In reality the shuttle was far less reliable that the 1% failure rate it was designed to. The good news was due to high operating costs & low budgets they also flew it a lot less than the original program design called for. So they still got their 2 catastrophic accidents, just divided over far fewer flights than they expected.

Why less reliable than planned? Largely because, as discussed in the various reports, NASA got lucky early then got complacent. Whether that complacency was suppliers lying to protect revenue and to CYA or bureaucrats lying to protect budgets and schedules and to CYA is a separate topic.

You plan for zero incidents. To do otherwise sets you up for lawsuits yes, but its not just talk. You do risk assements to minimize liability and if there is a failure you take countermeasures to prevent a reoccurance of the same failure mode. Its not fooling yourself, its playing it smart. The space program is full of smart people and they failed in the Challenger incident by ignoring the warning signs and the safeguards they set up. People were the cause of the failure, not the system itself.

There were two catastrophic failures out of 135 missions. That’s not “far less reliable” than the expected 1% failure rate. It might not even be any less reliable at all than the expected 1%.

Are you forgetting Apollo 8? Or just counting the shuttle?

I of course meant Apollo 1. And should checked that their were 135 shuttle flights.

Still Columbia was more of an accident, Challenger was humans being over confidant thinking they could force their will on science.

I think everyone in this thread has made it clear that we’re talking about the Space Shuttle.

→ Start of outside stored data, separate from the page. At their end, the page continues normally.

O 10.166 3.655 16.264
Mo 7.345 0.874 16.383
O 3.22 6.565 16.388
O 8.452 7.02 16.745
O 3.597 0.208 16.801
O 6.169 5.691 17.112
O 7.431 9.811 17.093
O 5.873 1.537 17.225
O 0.137 6.042 17.373
Hf 6.659 7.716 17.414
O 1.059 0.604 17.529
O 2.27 4.345 17.477
O 8.74 1.587 17.565
Hf 8.683 3.687 17.745
Hf 4.18 5.401 17.753
Mo 2.679 0.12 18.272
Mo 9.635 6.844 18.497
O 4.945 7.343 18.455
O 10.486 8.39 18.798
O 4.55 3.735 18.894
O 3.025 8.995 18.892
Hf 10.224 1.118 18.95
O 10.373 3.12 19.028
O 8.376 5.293 19.014
O 7.285 3.069 19.142
O 7.789 7.975 19.067
O 3.627 1.276 19.244
Hf 5.622 1.891 19.294
O 3.224 5.889 19.705
O 6.393 0.204 19.803
O 1.252 0.292 20.008
O 0.027 6.08 20.03
Hf 3.984 7.716 20.229
O 9.166 10.487 20.173
Hf 7.478 9.261 20.639
Hf 0.34 4.255 20.688
Hf 4.006 4.347 20.73
Hf 7.263 4.412 20.683
Hf 0.415 9.127 20.748
O 5.663 5.573 20.803
O 5.66 2.965 21.142
O 2.146 3.468 21.11
O 2.15 8.151 21.189
O 5.663 8.334 21.153
O 9.097 3.478 21.259
O 9.175 8.217 21.3
O 0.399 4.307 22.841
O 3.905 4.306 22.835
O 7.403 4.308 22.838
O 0.404 9.558 22.851
O 3.906 9.559 22.851
O 7.407 9.561 22.852
O 0.403 1.78 23.038
O 3.904 1.779 23.037
O 7.404 1.78 23.045
O 0.405 7.032 23.039
O 3.905 7.033 23.034
O 7.404 7.035 23.039
Hf 2.154 2.897 23.321
Hf 5.654 2.895 23.323
Hf 9.153 2.898 23.327
Hf 2.155 8.149 23.332
Hf 5.654 8.15 23.331
Hf 9.155 8.151 23.333
Hf 0.404 0.314 24.434
Hf 3.903 0.314 24.434
Hf 7.404 0.312 24.438
Hf 0.404 5.561 24.425
Hf 3.904 5.559 24.419
Hf 7.402 5.559 24.423
O 2.155 4.268 24.79
O 5.653 4.266 24.792
O 9.15 4.268 24.798
O 2.154 9.52 24.805
O 5.655 9.518 24.807
O 9.157 9.52 24.808
O 2.154 1.464 24.855
O 5.651 1.461 24.859
O 9.155 1.463 24.859
O 2.156 6.708 24.852
O 5.652 6.707 24.852
O 9.154 6.708 24.853

A slab (Hf24Lu2Mo6O117Si24), relaxed in r2SCAN:
173
Lattice="10.5 0 0 0 10.5 0 0 0 30" pbc="T T F"
O 0.125 0.099 5.066
O 0.422 7.996 5.123
O 2.744 9.601 5.272
O 8.546 9.056 5.369
O 8.246 1.367 5.49
Si 1.164 9.407 5.531
O 8.871 6.288 5.633
O 7.656 3.997 5.674
Si 9.131 0.048 5.772
Si 9.46 7.758 5.853
O 4.395 0.877 6.222
O 6.388 6.367 6.209
O 4.925 8.612 6.287
Si 7.702 5.45 6.409
Si 7.792 2.586 6.48
Si 3.871 9.848 6.457
O 3.899 6.18 6.93
O 3.931 3.467 7.034
Si 5.206 7.167 6.97
O 6.352 2.299 7.133
O 1.158 9.436 7.143
Si 4.771 2.083 7.265
O 9.299 10.493 7.402
O 9.624 7.905 7.489
O 8.867 2.793 7.691
Si 3.706 4.853 7.865
Si 10.282 9.322 7.949
O 7.91 5.144 8.014
O 3.472 9.816 8.045
O 5.641 7.363 8.535
O 2.251 5.004 8.564
O 4.45 1.598 8.779
Si 8.786 3.986 8.802
O 4.96 4.869 8.944
O 10.259 4.504 9.132
Si 3.288 0.522 9.153
O 1.73 1.158 9.22
O 0.293 9.329 9.515
Si 1.102 5.249 9.694
Si 5.245 6.278 9.693
O 0.717 6.834 9.685
O 9.449 0.866 9.915
O 8.162 3.331 10.159
Si 0.543 0.976 10.343
O 3.799 6.575 10.375
Si 0.727 8.141 10.596
O 3.602 0.117 10.677
Si 8.945 2.106 10.863
O 6.321 6.374 10.915
O 0.036 2.421 11.213
O 1.48 4.833 11.178
O 2.171 8.294 11.328
O 1.183 0.208 11.618
Si 3.524 7.518 11.649
O 4.895 8.441 11.744
O 10.17 8.222 11.776
Si 2.734 0.654 11.954
Si 6.267 7.584 12.017
O 7.613 8.43 11.956
O 8.058 1.502 12.054
O 2.815 2.202 12.23
Lu 1.252 3.52 12.761
Si 8.969 8.094 12.811
O 3.549 6.727 13.099
O 5.997 0.331 13.212
Si 7.017 1.6 13.247
O 8.903 6.522 13.231
O 3.303 10.306 13.231
O 6.377 3.048 13.496
O 9.744 3.995 13.578
O 6.049 7.121 13.576
O 9.034 9.036 14.087
Si 9.145 5.297 14.223
Si 4.591 7.111 14.302
O 1.953 4.907 14.414
Mo 4.689 10.228 14.424
O 1.065 1.587 14.486
O 1.372 7.599 14.635
O 7.7 1.516 14.763
O 3.988 8.532 14.946
O 7.686 4.99 14.968
Mo 6.979 3.381 15.351
O 4.4 1.006 15.458
Mo 1.306 6.138 15.46
O 9.997 5.805 15.563
O 6.117 9.401 15.556
Lu 8.187 10.081 15.591
O 4.808 6.369 15.712
O 5.395 3.742 15.864
Mo 0.853 1.33 16.178
O 9.875 0.401 16.459
O 2.145 0.235 16.839
O 0.615 2.989 16.822
O 7.703 2.999 16.934
O 3.065 3.599 16.936
O 2.322 6.316 16.974
Hf 4.311 5.034 17.202
Hf 5.493 8.366 17.277
O 6.995 6.933 17.502
O 7.32 9.852 17.667
O 4.364 7.031 18.369
Hf 1.896 3.24 18.499
O 5.781 4.407 18.488
O 4.303 9.514 18.473
O 0.837 1.38 18.696
O 0.805 5.087 18.726
O 9.103 7.959 18.826
O 6.187 1.429 18.866
O 8.498 5.073 18.935
O 1.485 8.467 18.938
Hf 2.275 10.405 18.932
O 3.317 1.692 19.016
O 8.582 1.402 19.076
Hf 7.396 3.199 19.087
O 3.298 4.81 19.097
Hf 2.207 6.58 19.105
Mo 7.728 6.763 19.145
O 6.588 8.521 19.425
Mo 7.298 10.466 19.37
O 6.351 6.337 20.321
Hf 4.748 8.518 20.328
Hf 10.201 1.512 20.373
Hf 4.723 1.597 20.411
Hf 4.852 4.843 20.4
Hf 10.14 4.941 20.392
Hf 10.362 8.415 20.416
O 0.786 3.226 20.456
O 0.759 10.258 20.573
O 6.107 3.203 20.661
O 0.866 6.663 20.689
O 8.655 10.055 20.691
O 6.027 10.367 20.733
O 8.769 3.282 20.769
O 3.599 6.821 20.806
O 3.494 10.157 20.793
O 8.836 6.753 20.9
O 3.625 3.244 20.98
O 4.683 1.475 22.506
O 9.936 1.476 22.518
O 4.684 4.982 22.511
O 9.935 4.979 22.519
O 4.683 8.475 22.508
O 9.936 8.473 22.518
O 2.157 1.475 22.704
O 7.408 1.476 22.708
O 2.154 4.979 22.698
O 7.409 4.977 22.708
O 2.153 8.472 22.704
O 7.407 8.476 22.71
Hf 3.273 3.228 22.986
Hf 8.526 3.226 22.998
Hf 3.274 6.726 22.991
Hf 8.526 6.728 23.002
Hf 3.271 10.224 22.988
Hf 8.524 10.226 23
Hf 0.691 1.474 24.099
Hf 5.934 1.475 24.092
Hf 0.692 4.975 24.099
Hf 5.938 4.976 24.096
Hf 0.689 8.473 24.102
Hf 5.933 8.476 24.096
O 1.838 3.228 24.515
O 4.641 3.227 24.46
O 7.082 3.226 24.52
O 9.895 3.226 24.473
O 1.838 6.721 24.522
O 4.639 6.735 24.469
O 7.081 6.724 24.524
O 9.893 6.732 24.478
O 1.839 10.223 24.521
O 4.64 10.227 24.461
O 7.082 10.226 24.524
O 9.896 10.227 24.471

And any engineer who plans for zero incidents should be fired for incompetence. Let’s say you have some critical part that will fail one time in 1000. Well, you say, 1 in 1000 is greater than zero, and thus unacceptable. So you build in a backup. That doesn’t make your failure rate zero-- It makes it 1 in a million, which is still greater than zero. And that’s only in the extremely unrealistic case that the backup is just as reliable as the primary but also completely independent of it, neither of which is likely to be true (and the greater the degree to which one is true, the less for the other).